Which Australian ISPs throttle BitTorrent the most?


news New research published this week purports to reveal which Australian ISPs are throttling their customers’ BitTorrent downloads the most — as well as how they compare with their international counterparts. And perhaps surprisingly, the nation’s largest telco Telstra has emerged as the nation’s best performer.

The research was published by Measurement Lab, an organisation founded by a number of organisations in the US which aims to conduct research into networks and help empower the public by providing it with useful information about their broadband connections — helping to sustain “a healthy, innovative Internet”. Its members include Google and several other organisations, as well as academic researchers.

“When an Internet application doesn’t work as expected, how can you tell whether the problem is caused by your broadband connection, the application or something else?” the organisation’s site states. “It can be very difficult for professional network administrators, let alone average Internet users, to answer this sort of question today. Transparency has always been an essential component of the Internet’s success, and Internet users deserve to be well-informed about the performance of their broadband connections.”
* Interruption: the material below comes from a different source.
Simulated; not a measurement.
{"formula": "CaSc2O4", "space_group": "Cmcm", "property": "doping limits", "method": {"name": "r²SCAN supercells of the charged native defects, at one k-point, corrected for their size, and set against HSE06's band edges", "program": "VASP 6.6.1, with our DFT code for the band edges and the permittivity, and pydefect 0.10.1 for the correction", "known_error": "Where two crystals' limits differed by 0.75 eV or more, the one with the lower value had reached the higher measured carrier density in 26 of 26 p-type pairs, mostly against three oxides, and 36 of 47 n-type ones, and in wide gaps the limits can be too hopeful by 0.7 eV or more."}, "notes": ["The limits are from vacancies of Ca, Sc and O; interstitial Ca, Sc and O; the antisites O on Ca, O on Sc, Ca on O, Sc on O, Sc on Ca and Ca on Sc. Net charges are in brackets, with any spin. With its electrons paired, each is taken at its usual charges, or, if it has none, at growing charges of both signs, up to one that is too great for it, and beyond 4 only as far as its ions' full charges lead. Unpaired electrons are tried where one of those states has a level for them. A listed state needn't be the defect's stable one anywhere in the gap, and at a high charge may include carriers that the host traps beside it. The supercell has 98 atoms, and its images lie 10.3 Å apart. There, at one mean-value k-point, away from Γ, VASP relaxed 85 defect structures with PBEsol, and then, with r²SCAN, each defect's best at each charge that it held. A relaxation stops, often at its first step in the second functional, once it is predicted to gain under 4 meV more in the first or 8 meV in the second, and that gain is counted. One that runs out of steps may have up to 50 meV left. The size correction (after Kumagai and Oba) uses a static permittivity of 18 to 23 by axis.", "A limit is the Fermi level at which the first of these native defects costs nothing, and says nothing of whether a dopant dissolves or is shallow.", "The remaining notes are on the crystal's structure and ground state.", "The gap in r²SCAN is typically 20 to 30% too narrow, by our tests."], "caution": "Some of these results are doubtful; see the notes after them.", "structure": {"cell": {"a": 3.111, "b": 10.277, "c": 10.363}, "sites": [["Ca", "4c", 0, 0.1121, 0.25], ["Sc", "8f", 0, 0.3663, 0.0724], ["O", "4a", 0, 0, 0], ["O", "4c", 0, 0.4505, 0.25], ["O", "8f", 0, 0.2657, 0.61]], "relaxed_in": "r²SCAN", "starting_structure": "a calculated one from the Alexandria database"}, "values": {"host_band_gap_eV": 4.49, "p_type_limit_above_valence_band_eV": 1.19, "n_type_limit_below_conduction_band_eV": -0.84, "growth_for_these_limits": "the best for each doping"}, "ground_state": {"method": "r²SCAN", "program": "our DFT code", "energy_above_hull_meV_per_atom": 16, "magnetic_order": "none"}, "notes_on_the_results": {"notes": ["Aligned by the mean electrostatic potential, HSE06's valence-band top lies 0.70 eV below r²SCAN's, and its conduction-band bottom 0.46 eV above r²SCAN's, whose gap is 3.32 eV with the supercell's settings. The chemical potentials are bounded by the crystal's competing phases, calculated in our DFT code with r²SCAN at 0 K, and by O₂ at 1000 K and 1 bar, with free energies from CODATA and the NIST-JANAF tables. Any lower form of its own formula is ignored.", "p-type limit: 1.19 eV, counted from the valence-band top into the gap. With the Fermi level there, Sc on Ca (+) costs nothing. This is in the growth that favours p-type doping most, with chemical potentials, counted from the elements at 0 K, of −5.34 eV for Ca, −8.00 eV for Sc and −1.10 eV for O, in equilibrium with O₂ gas at 1000 K and 1 bar and solid CaO from the Materials Project.", "In that growth, with the Fermi level at the valence-band top, the formation energies, in the order in which the donors would pin it, are −1.19 eV for Sc on Ca (+), −1.09 eV for the O vacancy (2+), 0.23 eV for interstitial Sc (3+), 1.34 eV for Sc on O (5+), 1.46 eV for Ca on O (4+), 3.38 eV for Sc on O (4+, spin 1/2), 1.95 eV for interstitial Ca (2+), 4.24 eV for Ca on O (3+, spin 1/2), 1.89 eV for the O vacancy (+, spin 1/2), 5.95 eV for Sc on O (3+), 3.56 eV for O on Ca (+, spin 1/2), 8.26 eV for Ca on O (2+), 10.64 eV for Sc on O (2+, spin 1/2), 6.94 eV for O on Sc (+) and 14.65 eV for Sc on O (+). Sc on Ca (+) has 6 O at 2.07 to 2.34 Å, where Ca had 6 O at 2.28 to 2.47 Å.", "n-type limit: −0.84 eV, counted from the conduction-band bottom into the gap, and so inside the band. Only with the Fermi level there would Ca on Sc (−) cost nothing. This is in the growth that favours n-type doping most, with chemical potentials, counted from the elements at 0 K, of −0.01 eV for Ca, 0.00 eV for Sc and −6.43 eV for O, in equilibrium with elemental Sc and solid Sc₂O₃ from the Materials Project.", "In that growth, with the Fermi level at the conduction-band bottom, the formation energies, in the order in which the acceptors would pin it, are 0.84 eV for Ca on Sc (−), 2.27 eV for the Ca vacancy (2−), 3.55 eV for the Sc vacancy (3−), 8.49 eV for O on Sc (5−), 7.52 eV for O on Ca (4−), 4.79 eV for interstitial O (2−), 10.36 eV for O on Sc (4−, spin 1/2), 8.65 eV for O on Ca (3−, spin 1/2), 6.47 eV for the Sc vacancy (2−, spin 1/2), 10.82 eV for O on Sc (3−), 9.70 eV for O on Ca (2−), 5.66 eV for the Ca vacancy (−, spin 1/2), 12.90 eV for O on Sc (2−, spin 1/2), 7.01 eV for interstitial O (−, spin 1/2), 12.36 eV for O on Ca (−, spin 1/2) and 16.07 eV for O on Sc (−). Ca on Sc (−) has 6 O at 2.19 to 2.32 Å, where Sc had 6 O at 2.03 to 2.21 Å.", "HSE06 often falls short in a gap this wide. DD-RSH-CAM, a hybrid whose exact exchange follows the crystal's screening in r²SCAN, puts the band edges 5.9 eV apart, by our DFT code and without spin–orbit coupling. In oxides that is often 0.5 eV or more too wide. With its edges in place of HSE06's, the same defects would give a p-type limit of 2.00 eV and an n-type limit of −0.22 eV. In our tests on four oxides and nitrides, published n-type limits lay within about 0.2 eV of DD-RSH-CAM's, and three p-type ones between the two hybrids'.", "O on Ca (2+), O on Sc (3+) and O on Sc (2+) are left out, since each doesn't hold that charge here, and takes electrons from the valence band or from distant atoms. Ca on O (+), Ca on O (2−), Ca on O (−) and Sc on O (−) are left out, since each doesn't hold that charge here, and gives electrons to the conduction band or to distant atoms. Whether a defect holds a charge was tested only in PBEsol or r²SCAN, so a state that is left out might be held with the Fermi level between r²SCAN's band edge and HSE06's. The n-type limit lies beyond r²SCAN's own band edge, so such a state could pin the Fermi level sooner. A hole or an electron in a wide orbital that is made of a band's own states is taken to move with that band's edge from r²SCAN to HSE06. The formation energies above include that change, which is 1.41 eV for O on Sc (+). Far inside a band, a charge state that wasn't calculated can form first. So may one that the defect doesn't hold at the band's edge. Such a limit can therefore be too hopeful, by up to about 1 eV.", "The remaining notes are on the crystal's structure and ground state.", "The crystal lies 16 meV per atom above another structure of this formula, a measured one (COD 1528585) in space group Pnma."]}, "run_times": {"this_property": ["Our DFT code, r²SCAN single point (14 atoms, 80 k-points): 13 s on 4 vCPUs (AMD EPYC).", "Our DFT code, HSE06 single point (14 atoms, 48 k-points): 42 s on 16 vCPUs (AMD EPYC).", "Our DFT code, r²SCAN single point with band energies (14 atoms, 108 k-points, bands at 4 k-points): 12 s on 4 vCPUs (AMD EPYC).", "Our DFT code, r²SCAN DFPT Γ-point phonons, permittivity and Born charges with their ground state (14 atoms, 80 k-points, further k-points of its own for the field's response): 26 s on 16 vCPUs (AMD EPYC).", "pydefect, finite-size charge corrections, 116 runs: 2 to 5 s each on 4 vCPUs, summing to 4.7 min.", "Our DFT code, r²SCAN DFPT permittivity and Born charges with their ground state (14 atoms, 80 k-points, further k-points of its own for the field's response): 12 s on 16 vCPUs (AMD EPYC).", "Our DFT code, RPA@r²SCAN dielectric matrix at one q-point with its ground state (14 atoms, 5 k-points, 691 empty bands, 150 eV screening cutoff): 11 s on 16 vCPUs (AMD EPYC).", "Our DFT code, DD-RSH-CAM single point (14 atoms, 48 k-points): 46 s on 16 vCPUs (AMD EPYC).", "Its runs, timed or not, include those on the perfect crystal, and any on an element, but not those behind its hull of competing phases."]}}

In the research published this week, Measurement Lab used a measurement tool known as the Glasnost test to detect blocking or throttling of BitTorrent and other peer to peer file sharing systems throughout the years from 2008 to 2010. The tool allows Internet users to test whether their BitTorrent software is completely blocked, slowed down or running normally.

According to the Australian results of the test, averaged over two years, the consumer division of AAPT was the worst Australian offender over that period, with 17.7 percent of the recorded tests by the company’s customers suffering from some form of BitTorrent throttling. AAPT’s consumer division was bought by iiNet in mid-2010, but the research does not extend far enough yet to know whether the acquisition has had an impact.

The second-worst offender was Optus, where some 15.2 percent of tests were throttled. After that came iiNet (12.8 percent), Primus (8.8 percent) and Internode (7.4 percent). Coming in at last place was Telstra, with just 6.6 percent of tests being throttled.

The tests aren’t conclusive — with a number of major Australian ISPs being left out, including discount operators such as Dodo and TPG. It is widely speculated in Australia’s ISP industry that TPG is able to offer unlimited download plans at its low prices through advanced control of its network — with customers reporting varying performance at different times.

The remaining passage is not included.